Attacks targeted only LenovoEMC storage devices
This hacking group has been infiltrating the LenonoEMC storage devices for about one month, based on entries on a popular ransomware report site BitcoinAbuse. The site is a listing of Bitcoin addresses abused in cybercrime, extortions, and ransomware attacks. It offers users the space to report any address that has been involved in cybercriminal activities.
According to the listing, the attacks seem to have targeted only LenovoEMC (previously known as Iomega) devices that expose their management interface online without any password protection. The report revealed that there are more than 1,000 such devices exposed online.
Several of the NAS devices discovered to be likely victims of the attack have ransom notes written in them, with the caption, “RECOVER Your Files,” posted by the hackers.
The ‘Cl0ud SecuritY’ moniker was also seen on all the ransomware notes and they utilized the same point of contact email address “email@example.com. It showed the attack, as well as the follow-up ransom notes, were issued by the same hackers.
The report also revealed that this recent attack that was discovered last month is seemingly a continuation of a series of attacks that began last year, which has also especially targeted LenovoEMC NAS devices.
Although for last year’s attack, the hackers used different email addresses, and the ransomware notes were not signed, there are strong similarities between both types of attacks. The report linked both attacks. It stated that the same actors are responsible for the attack last year and this month’s attack since they have the same attack wave and target the same type of network.
A security researcher at GDI Foundation, Victor Gevers, voiced his opinion and findings of the ransomware group. He said he has been tracking the attacks for many years, but the recent actions by the attacker show that it’s the work of unsophisticated hands.
Gevers reiterated that the attackers did not utilize any sophisticated technique to launch their attack. He said the actors did not bother to encrypt their data and their targets were devices that are already vulnerable on the internet.
However, the hackers claimed they copied their target’s files to their servers, and they are threatening to release the files to the public if the victims fail to meet their ransom demands within days.

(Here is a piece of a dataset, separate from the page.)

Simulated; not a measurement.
{"series": "Adsorption of the hydrogen halides on Si(111), with one CH₃ on each top Si atom, beyond DFT", "what_changes": "the halogen", "about": "These values are gathered from the members' own records, and the series may have further members that aren't given here. A pair of members is compared in the methods that have both. The methods disagree on it if two put it in opposite orders, each by more than any stated margin, and it's otherwise too close to tell if one is within that margin. Signs are counted likewise. A percentage is null where the mean size is within the margin. Agreement between methods doesn't show that they're right.", "quantities": [{"quantity": "adsorption energy, in eV", "methods_and_checks": ["Plane-wave PAW DFT, with one adsorbate in a periodic slab's cell. A learned potential proposed the poses, r²SCAN+rVV10 relaxed the best, and the other functionals took its lowest structure, which they relaxed again on metals and left as it was elsewhere, so another form may be lower in them. Each value is for the lowest structure found in which the adsorbate stays whole, counted from the clean slab and the free adsorbate, and is negative for binding. A member that reacted in every start has no such value, and is missing. Reactions weren't searched for and no barrier was calculated, so a member with no remark on a lower product may be only metastable too. Members can also differ in their cell, as each one's coverage shows, and unlike surfaces in their slab's thickness and in how fully they're ended. The methods beyond DFT are single points on r²SCAN+rVV10's structures. The RPA takes the whole slab and PBEsol's orbitals, and rSE adds renormalised single excitations. A CCSD(T)-corrected value is RPA+rSE's on the slab, or failing that r²SCAN+rVV10's, plus CCSD(T)'s difference from it on a capped cluster."], "members": [{"member": "HF", "note": "0.9 per nm²; no bond to the surface; in r²SCAN+rVV10 its class is unchecked against measurements; in CCSD(T) its class is unchecked against measurements", "CCSD(T)-corrected": -0.1, "RPA+rSE": -0.12, "RPA": -0.06, "r²SCAN+rVV10": -0.16, "rev-vdW-DF2": -0.12, "RPBE-D3": -0.13, "HSE06-D3": -0.13, "ωB97M-V": -0.12}, {"member": "HCl", "note": "0.9 per nm²; no bond to the surface; in r²SCAN+rVV10 its class is unchecked against measurements; in CCSD(T) its class is unchecked against measurements", "CCSD(T)-corrected": -0.12, "RPA+rSE": -0.12, "RPA": -0.08, "r²SCAN+rVV10": -0.14, "rev-vdW-DF2": -0.13, "RPBE-D3": -0.15, "HSE06-D3": -0.15, "ωB97M-V": -0.13}], "agreement": {"margin": 0.05, "all methods": {"on_each_member's_sign": {"agree": 2, "disagree": 0}, "on_each_pair's_order": {"agree": 0, "disagree": 0, "too_close_to_tell": 1}}, "RPA+rSE against CCSD(T)-corrected": {"on_each_member's_sign": {"agree": 2, "disagree": 0}, "on_each_pair's_order": {"agree": 0, "disagree": 0, "too_close_to_tell": 1}, "mean_difference": -0.01, "mean_absolute_difference_as_percent_of_the_mean_size": 9.1, "mean_absolute_difference_in_changes_between_members_as_percent_of_their_mean_size": null}, "RPA against CCSD(T)-corrected": {"on_each_member's_sign": {"agree": 2, "disagree": 0}, "on_each_pair's_order": {"agree": 0, "disagree": 0, "too_close_to_tell": 1}, "mean_difference": 0.04, "mean_absolute_difference_as_percent_of_the_mean_size": 36.4, "mean_absolute_difference_in_changes_between_members_as_percent_of_their_mean_size": null}, "r²SCAN+rVV10 against CCSD(T)-corrected": {"on_each_member's_sign": {"agree": 2, "disagree": 0}, "on_each_pair's_order": {"agree": 0, "disagree": 0, "too_close_to_tell": 1}, "mean_difference": -0.04, "mean_absolute_difference_as_percent_of_the_mean_size": 36.4, "mean_absolute_difference_in_changes_between_members_as_percent_of_their_mean_size": null}, "rev-vdW-DF2 against CCSD(T)-corrected": {"on_each_member's_sign": {"agree": 2, "disagree": 0}, "on_each_pair's_order": {"agree": 0, "disagree": 0, "too_close_to_tell": 1}, "mean_difference": -0.015, "mean_absolute_difference_as_percent_of_the_mean_size": 13.6, "mean_absolute_difference_in_changes_between_members_as_percent_of_their_mean_size": null}, "RPBE-D3 against CCSD(T)-corrected": {"on_each_member's_sign": {"agree": 2, "disagree": 0}, "on_each_pair's_order": {"agree": 0, "disagree": 0, "too_close_to_tell": 1}, "mean_difference": -0.03, "mean_absolute_difference_as_percent_of_the_mean_size": 27.3, "mean_absolute_difference_in_changes_between_members_as_percent_of_their_mean_size": null}, "HSE06-D3 against CCSD(T)-corrected": {"on_each_member's_sign": {"agree": 2, "disagree": 0}, "on_each_pair's_order": {"agree": 0, "disagree": 0, "too_close_to_tell": 1}, "mean_difference": -0.03, "mean_absolute_difference_as_percent_of_the_mean_size": 27.3, "mean_absolute_difference_in_changes_between_members_as_percent_of_their_mean_size": null}, "ωB97M-V against CCSD(T)-corrected": {"on_each_member's_sign": {"agree": 2, "disagree": 0}, "on_each_pair's_order": {"agree": 0, "disagree": 0, "too_close_to_tell": 1}, "mean_difference": -0.015, "mean_absolute_difference_as_percent_of_the_mean_size": 13.6, "mean_absolute_difference_in_changes_between_members_as_percent_of_their_mean_size": null}}}]}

But no one is sure whether any data from them have been released to the public or whether they have a backed up data anywhere as they claimed.
Hackers could be issuing empty threats
Since there is no concrete evidence to suggest the hackers have the files. It appears as though the attackers are only issuing empty threats as there is no evidence to show they stole and encrypted data. Gevers suggested that the aim of the hackers could be to frighten victims into yielding into the ransom demands for data that hackers have already wiped.

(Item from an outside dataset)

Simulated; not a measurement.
{"formula": "ZnNiF4", "space_group": "Cmmm", "property": "orbital make-up of the electronic states", "method": {"name": "r²SCAN+U (U = 2.4 eV on Ni), with Löwdin's projections of the states", "program": "our DFT code", "known_error": "In our tests on eleven compounds of Cr to Ni, VASP's U, which acts on other orbitals than our DFT code's, gave the d states 1 to 9 points more of the valence edge, in one made the lowest empty state another band's, and moved the d states' centre up by up to 0.4 eV and the anion's p down by up to 0.6 in the five where those were compared, while another choice of orbitals often changes a share by 10 to 60% of itself."}, "notes": ["Our DFT code projects the states on free atoms' orbitals, made orthogonal by Löwdin's method, and our own script averages over energy, so counts and shares are approximate.", "A shell's centre is the mean energy of the middle 80% of its filled states, over all its element's atoms, and its marks are the means around their 10% and 90% points. Its count includes its share of the bonds, so a formally empty shell has one too.", "What a shell has below the lowest energy that is counted, as in the 2s bands of N, O and F, is left out, so its count can be short.", "In our tests against measurement (in arXiv:1505.05245 and arXiv:2007.11150), r²SCAN put the d states of Zn and Cd 1.6 to 3.2 eV too high.", "Energies are from the valence-band top, and states are counted down to −12 eV, or −17 for Zn 3d. A shell may have gaps between its marks, so its centre is a mean and needn't be a level. Weight in a distant band can pull a mark far out, and the centre too.", "The U lowers the filled states of the shell that it acts on and raises the empty ones, so these figures depend on its size.", "The shares of the highest filled and the lowest empty state are means over any states that are degenerate with them. Those within 0.3 eV can differ, since a flatter band nearby can outweigh that state.", "The remaining notes are on the crystal's structure and ground state.", "In our tests on five chlorides and bromides, the gap in r²SCAN with a U was up to 1.5 eV too narrow. We have tested no fluoride, whose gap may be several eV too narrow.", "r²SCAN+U can choose the wrong magnetic order, or give one to a crystal that really has none."], "caution": "Some of these results are doubtful; see the notes after them.", "values": {"filled_shells": {"Zn 3d": {"electrons_per_atom": 10.0, "centre_eV": -3.37, "lower_mark_eV": -5.2, "upper_mark_eV": -1.4}, "Ni 3d": {"electrons_per_atom": 8.1, "centre_eV": -1.83, "lower_mark_eV": -4.9, "upper_mark_eV": -0.5}, "F 2p": {"electrons_per_atom": 5.8, "centre_eV": -3.4, "lower_mark_eV": -5.5, "upper_mark_eV": -1.2}}, "shares_within_0.3_eV_of_the_valence_band_top_percent": {"F 2p": 46, "Ni 3d": 40, "Zn 3d": 13, "the rest": 1}, "shares_within_0.3_eV_of_the_conduction_band_bottom_percent": {"F 2p": 3, "Ni 3d": 2, "the rest": 95}, "shares_of_the_highest_filled_state_percent": {"F 2p": 47, "Ni 3d": 39, "Zn 3d": 13, "the rest": 1}, "shares_of_the_lowest_empty_state_percent": {"F 2p": 1, "the rest": 99}}, "structure": {"cell": {"a": 6.63, "b": 6.62, "c": 3.101}, "sites": [["Zn", "2a", 0, 0, 0], ["Ni", "2c", 0.5, 0, 0.5], ["F", "4g", 0.3048, 0, 0], ["F", "4j", 0, 0.1981, 0.5]], "relaxed_in": "r²SCAN+U (U = 2.4 eV on Ni)", "starting_structure": "a calculated one from the Open Quantum Materials Database"}, "ground_state": {"method": "r²SCAN+U", "program": "our DFT code", "energy_above_hull_meV_per_atom": 2, "magnetic_order": "antiferromagnetic"}, "notes_on_the_results": {"notes": ["The rest of the states lies in shells that aren't named, such as most elements' outer s, or in no orbital, as between the atoms. At the conduction-band bottom it is so large that the named shells are a poor description. Most metals' empty p shells aren't projected on, so their neighbours' counts and shares take in part of that weight."]}, "run_times": {"this_property": ["Our DFT code, r²SCAN+U single point with density of states (12 atoms, 150 k-points, 1,452-point k-mesh for the density of states, spin-polarised): 41 s on 16 vCPUs (AMD EPYC)."]}}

Attack LenovoEMC not the first
Gevers also stated that there have always been attacks against LenovoEMC even right from when it was still known as Iomega. He noted that this would not be the first time it’s being the subject of hacking attempts, having been investigating hacking incidents since 1998.
Since 2018, Lenovo discontinued both the Iomega NAS and LenovoEMC lines, but there are about 1,000 devices still exposed online. The numbers of devices are not many because several NAS stations have reached their EOL for a long time and many users have decommissioned them.
Gevers said these devices are vulnerable online, which have been the subject of several hacking attempts by cybercriminals. The attackers are targeting those NAS devices that are still running and still connected online, making them more exposed to attackers.